• _Required action_:
Using the issue thread on stale silos in Orleans.Clustering.Kubernetes, answer the following:
(a) What status does the silo entry have that is created after a pod exits prematurely?
(b) Which page address is given for the documentation of the Orleans.Hosting.Kubernetes package?
(c) What does the sample at https://github.com/ReubenBond/hanbaobao-web use for clustering?

Orleans.Clustering.Kubernetes icon indicating copy to clipboard operation
Orleans.Clustering.Kubernetes copied to clipboard

Deleting stale silos that are marked active but the pod has already been removed

Open tomodutch opened this issue 3 years ago • 6 comments

After a pod exits prematurely it will create a silo entry with the status "Active". When this pod restarts it scans all silos from etcd and attempts to connect with its predecessor. I've noticed this behaviour several times when running in production on orleans 3 in a single silo cluster.

tomodutch avatar Jan 17 '21 05:01 tomodutch

The Orleans.Hosting.Kubernetes package does this: https://dotnet.github.io/orleans/docs/deployment/kubernetes.html It's still in "beta", but if you can try it and provide feedback, that will be helpful

ReubenBond avatar Jan 17 '21 05:01 ReubenBond

Thanks! I will try it out in the next few days 😄

tomodutch avatar Jan 17 '21 09:01 tomodutch

@ReubenBond the package you directed @TFarla to doesn't do clustering. Could you please tell me what is the benefit of using it at all?

turowicz avatar Jan 26 '21 10:01 turowicz

Or should it be used in tandem?

turowicz avatar Jan 26 '21 10:01 turowicz

@turowicz the hosting package does a few things:

  • Configure silos based on the pod's environment (IP, name, ClusterId/ServiceId)
  • Monitor Kubernetes for changes in active pods, so that deleted pods can be removed immediately, without the need for health probes. This doesn't remove the need for health probes altogether, but provides a short-cut in case an administrative action was taken.
  • Kill pods in Kubernetes when they are declared dead by the cluster

It doesn't replace the need for a clustering provider. The sample here shows how to use it, and uses Redis for clustering (but something else could be used, of course) https://github.com/ReubenBond/hanbaobao-web

ReubenBond avatar Jan 26 '21 13:01 ReubenBond

@ReubenBond thanks! I'm testing Orleans.Clustering.Kubernetes with Orleans.Hosting.Kubernetes now. It seems like this combo will work well.

turowicz avatar Jan 26 '21 13:01 turowicz

• _Given records_:
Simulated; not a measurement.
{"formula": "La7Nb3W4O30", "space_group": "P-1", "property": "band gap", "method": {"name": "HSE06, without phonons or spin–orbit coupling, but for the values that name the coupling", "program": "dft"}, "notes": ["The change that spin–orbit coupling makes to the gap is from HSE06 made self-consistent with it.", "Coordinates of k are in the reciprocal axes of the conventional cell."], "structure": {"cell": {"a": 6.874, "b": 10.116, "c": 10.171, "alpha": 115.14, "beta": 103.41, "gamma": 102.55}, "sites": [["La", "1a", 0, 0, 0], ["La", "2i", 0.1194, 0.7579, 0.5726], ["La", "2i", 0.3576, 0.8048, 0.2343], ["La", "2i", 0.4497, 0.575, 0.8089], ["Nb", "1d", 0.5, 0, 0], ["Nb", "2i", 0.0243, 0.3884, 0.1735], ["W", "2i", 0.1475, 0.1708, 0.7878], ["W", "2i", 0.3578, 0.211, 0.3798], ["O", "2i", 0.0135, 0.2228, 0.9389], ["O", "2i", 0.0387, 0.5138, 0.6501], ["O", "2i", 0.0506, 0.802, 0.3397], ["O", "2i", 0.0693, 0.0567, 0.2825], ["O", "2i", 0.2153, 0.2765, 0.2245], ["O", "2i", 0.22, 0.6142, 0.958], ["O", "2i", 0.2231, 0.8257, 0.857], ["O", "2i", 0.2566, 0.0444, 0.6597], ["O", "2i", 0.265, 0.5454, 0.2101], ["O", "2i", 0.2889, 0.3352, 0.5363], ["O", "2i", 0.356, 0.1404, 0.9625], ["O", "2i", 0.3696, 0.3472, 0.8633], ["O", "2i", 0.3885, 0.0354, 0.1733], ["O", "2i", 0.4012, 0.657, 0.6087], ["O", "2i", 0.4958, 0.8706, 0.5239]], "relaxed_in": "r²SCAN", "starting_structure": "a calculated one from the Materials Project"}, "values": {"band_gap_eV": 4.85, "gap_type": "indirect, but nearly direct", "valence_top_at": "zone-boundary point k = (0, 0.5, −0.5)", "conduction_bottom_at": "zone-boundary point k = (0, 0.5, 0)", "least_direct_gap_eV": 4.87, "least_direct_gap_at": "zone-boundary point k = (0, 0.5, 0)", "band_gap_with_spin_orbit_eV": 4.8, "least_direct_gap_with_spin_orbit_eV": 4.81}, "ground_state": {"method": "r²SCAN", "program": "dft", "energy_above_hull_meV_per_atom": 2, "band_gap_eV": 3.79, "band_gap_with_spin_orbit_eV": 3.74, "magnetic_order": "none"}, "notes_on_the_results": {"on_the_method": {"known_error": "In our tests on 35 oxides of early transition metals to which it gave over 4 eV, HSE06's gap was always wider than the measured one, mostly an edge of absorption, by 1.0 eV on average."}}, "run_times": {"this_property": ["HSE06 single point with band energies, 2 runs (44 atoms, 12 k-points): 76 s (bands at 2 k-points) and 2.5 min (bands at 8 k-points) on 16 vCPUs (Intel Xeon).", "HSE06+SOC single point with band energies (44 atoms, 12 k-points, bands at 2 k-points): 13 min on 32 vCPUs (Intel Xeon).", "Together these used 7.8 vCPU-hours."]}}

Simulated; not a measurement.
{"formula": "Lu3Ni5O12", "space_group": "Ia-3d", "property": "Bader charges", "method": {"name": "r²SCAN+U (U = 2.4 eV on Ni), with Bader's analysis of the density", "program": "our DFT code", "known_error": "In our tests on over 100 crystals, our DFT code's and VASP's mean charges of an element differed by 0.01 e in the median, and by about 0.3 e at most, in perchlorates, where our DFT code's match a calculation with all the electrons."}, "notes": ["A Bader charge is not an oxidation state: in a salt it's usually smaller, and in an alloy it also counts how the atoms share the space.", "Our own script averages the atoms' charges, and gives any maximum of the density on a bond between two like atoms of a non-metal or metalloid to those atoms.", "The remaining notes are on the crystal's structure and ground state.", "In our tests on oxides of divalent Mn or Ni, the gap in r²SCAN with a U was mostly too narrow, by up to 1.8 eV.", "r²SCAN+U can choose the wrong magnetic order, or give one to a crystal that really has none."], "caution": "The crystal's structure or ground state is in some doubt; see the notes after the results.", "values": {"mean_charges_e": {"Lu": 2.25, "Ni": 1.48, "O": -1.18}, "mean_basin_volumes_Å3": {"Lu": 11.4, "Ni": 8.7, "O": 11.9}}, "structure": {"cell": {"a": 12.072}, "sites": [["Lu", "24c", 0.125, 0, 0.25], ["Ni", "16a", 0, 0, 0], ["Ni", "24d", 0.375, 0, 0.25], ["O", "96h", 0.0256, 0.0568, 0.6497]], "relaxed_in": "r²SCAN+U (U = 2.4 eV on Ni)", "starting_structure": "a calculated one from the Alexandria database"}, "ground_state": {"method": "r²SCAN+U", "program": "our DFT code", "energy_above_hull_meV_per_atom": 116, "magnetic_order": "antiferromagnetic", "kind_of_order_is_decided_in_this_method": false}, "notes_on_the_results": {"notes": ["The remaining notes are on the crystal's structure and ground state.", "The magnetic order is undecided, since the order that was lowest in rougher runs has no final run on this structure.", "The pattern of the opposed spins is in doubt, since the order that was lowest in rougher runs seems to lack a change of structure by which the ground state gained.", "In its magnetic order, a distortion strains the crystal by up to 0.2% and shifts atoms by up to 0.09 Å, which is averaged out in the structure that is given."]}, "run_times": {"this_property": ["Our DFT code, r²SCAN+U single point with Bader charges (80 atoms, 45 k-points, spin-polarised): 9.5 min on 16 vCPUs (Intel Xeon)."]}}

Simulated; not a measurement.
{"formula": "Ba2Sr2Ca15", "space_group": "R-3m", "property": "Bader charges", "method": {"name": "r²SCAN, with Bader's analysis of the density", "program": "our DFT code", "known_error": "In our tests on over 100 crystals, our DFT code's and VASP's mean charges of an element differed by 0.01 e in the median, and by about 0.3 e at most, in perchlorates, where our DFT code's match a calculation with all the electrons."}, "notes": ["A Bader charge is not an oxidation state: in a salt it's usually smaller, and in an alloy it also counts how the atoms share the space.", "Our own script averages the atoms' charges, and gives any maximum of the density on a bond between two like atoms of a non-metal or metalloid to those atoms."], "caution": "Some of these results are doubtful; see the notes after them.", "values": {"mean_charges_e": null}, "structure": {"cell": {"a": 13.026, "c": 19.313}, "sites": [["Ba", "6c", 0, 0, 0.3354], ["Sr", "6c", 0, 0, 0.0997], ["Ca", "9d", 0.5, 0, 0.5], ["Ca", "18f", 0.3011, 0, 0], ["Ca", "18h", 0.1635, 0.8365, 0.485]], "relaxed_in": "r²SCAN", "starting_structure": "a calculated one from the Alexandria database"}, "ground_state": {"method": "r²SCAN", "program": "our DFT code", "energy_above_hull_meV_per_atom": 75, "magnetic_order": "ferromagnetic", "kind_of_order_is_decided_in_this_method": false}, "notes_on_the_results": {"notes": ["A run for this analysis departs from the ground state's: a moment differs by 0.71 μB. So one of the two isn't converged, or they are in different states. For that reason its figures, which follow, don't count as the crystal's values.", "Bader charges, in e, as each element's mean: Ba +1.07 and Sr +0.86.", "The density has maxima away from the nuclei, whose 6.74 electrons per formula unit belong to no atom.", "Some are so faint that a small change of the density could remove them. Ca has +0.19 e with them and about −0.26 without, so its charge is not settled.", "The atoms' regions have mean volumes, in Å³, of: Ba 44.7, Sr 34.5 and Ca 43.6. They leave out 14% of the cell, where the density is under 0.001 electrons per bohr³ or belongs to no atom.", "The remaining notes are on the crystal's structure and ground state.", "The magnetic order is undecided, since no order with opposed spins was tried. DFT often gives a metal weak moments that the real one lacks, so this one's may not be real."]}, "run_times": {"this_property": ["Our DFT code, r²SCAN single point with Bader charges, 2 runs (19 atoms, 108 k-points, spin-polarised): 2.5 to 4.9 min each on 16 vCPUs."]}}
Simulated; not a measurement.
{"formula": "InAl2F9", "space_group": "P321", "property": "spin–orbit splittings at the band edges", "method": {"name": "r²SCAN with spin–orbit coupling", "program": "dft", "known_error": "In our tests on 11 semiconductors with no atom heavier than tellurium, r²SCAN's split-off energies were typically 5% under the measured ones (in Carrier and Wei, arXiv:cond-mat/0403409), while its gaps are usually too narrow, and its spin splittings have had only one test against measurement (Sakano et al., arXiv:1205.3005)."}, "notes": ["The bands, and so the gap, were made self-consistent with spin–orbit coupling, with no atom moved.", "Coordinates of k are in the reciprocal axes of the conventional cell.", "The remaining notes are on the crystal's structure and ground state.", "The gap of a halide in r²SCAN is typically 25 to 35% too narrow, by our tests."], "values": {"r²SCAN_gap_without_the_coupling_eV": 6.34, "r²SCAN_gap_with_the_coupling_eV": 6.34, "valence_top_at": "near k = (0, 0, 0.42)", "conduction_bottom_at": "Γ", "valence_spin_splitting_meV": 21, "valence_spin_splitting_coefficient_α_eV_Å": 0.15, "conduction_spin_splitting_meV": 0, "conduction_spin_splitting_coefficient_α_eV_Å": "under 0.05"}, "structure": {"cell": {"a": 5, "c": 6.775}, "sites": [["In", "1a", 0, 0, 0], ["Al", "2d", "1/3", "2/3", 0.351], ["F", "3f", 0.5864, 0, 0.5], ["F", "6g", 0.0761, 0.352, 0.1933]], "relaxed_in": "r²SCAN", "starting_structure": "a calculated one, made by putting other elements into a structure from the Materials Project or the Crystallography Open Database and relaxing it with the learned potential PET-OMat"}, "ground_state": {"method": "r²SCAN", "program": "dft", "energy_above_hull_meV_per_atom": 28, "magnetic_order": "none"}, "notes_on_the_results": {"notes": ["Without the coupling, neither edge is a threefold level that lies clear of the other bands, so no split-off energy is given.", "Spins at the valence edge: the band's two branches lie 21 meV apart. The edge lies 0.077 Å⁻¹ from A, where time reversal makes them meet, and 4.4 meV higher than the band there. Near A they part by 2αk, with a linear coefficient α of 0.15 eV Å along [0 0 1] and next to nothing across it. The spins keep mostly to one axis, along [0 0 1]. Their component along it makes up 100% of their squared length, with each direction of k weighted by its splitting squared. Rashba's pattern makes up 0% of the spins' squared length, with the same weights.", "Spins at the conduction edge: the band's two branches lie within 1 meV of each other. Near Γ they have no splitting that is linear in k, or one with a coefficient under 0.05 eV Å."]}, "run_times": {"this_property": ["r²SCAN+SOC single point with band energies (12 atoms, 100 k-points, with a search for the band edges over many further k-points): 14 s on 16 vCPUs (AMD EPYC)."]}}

• _Written solution_:
(a) "Active"
(b) https://dotnet.github.io/orleans/docs/deployment/kubernetes.html
(c) Redis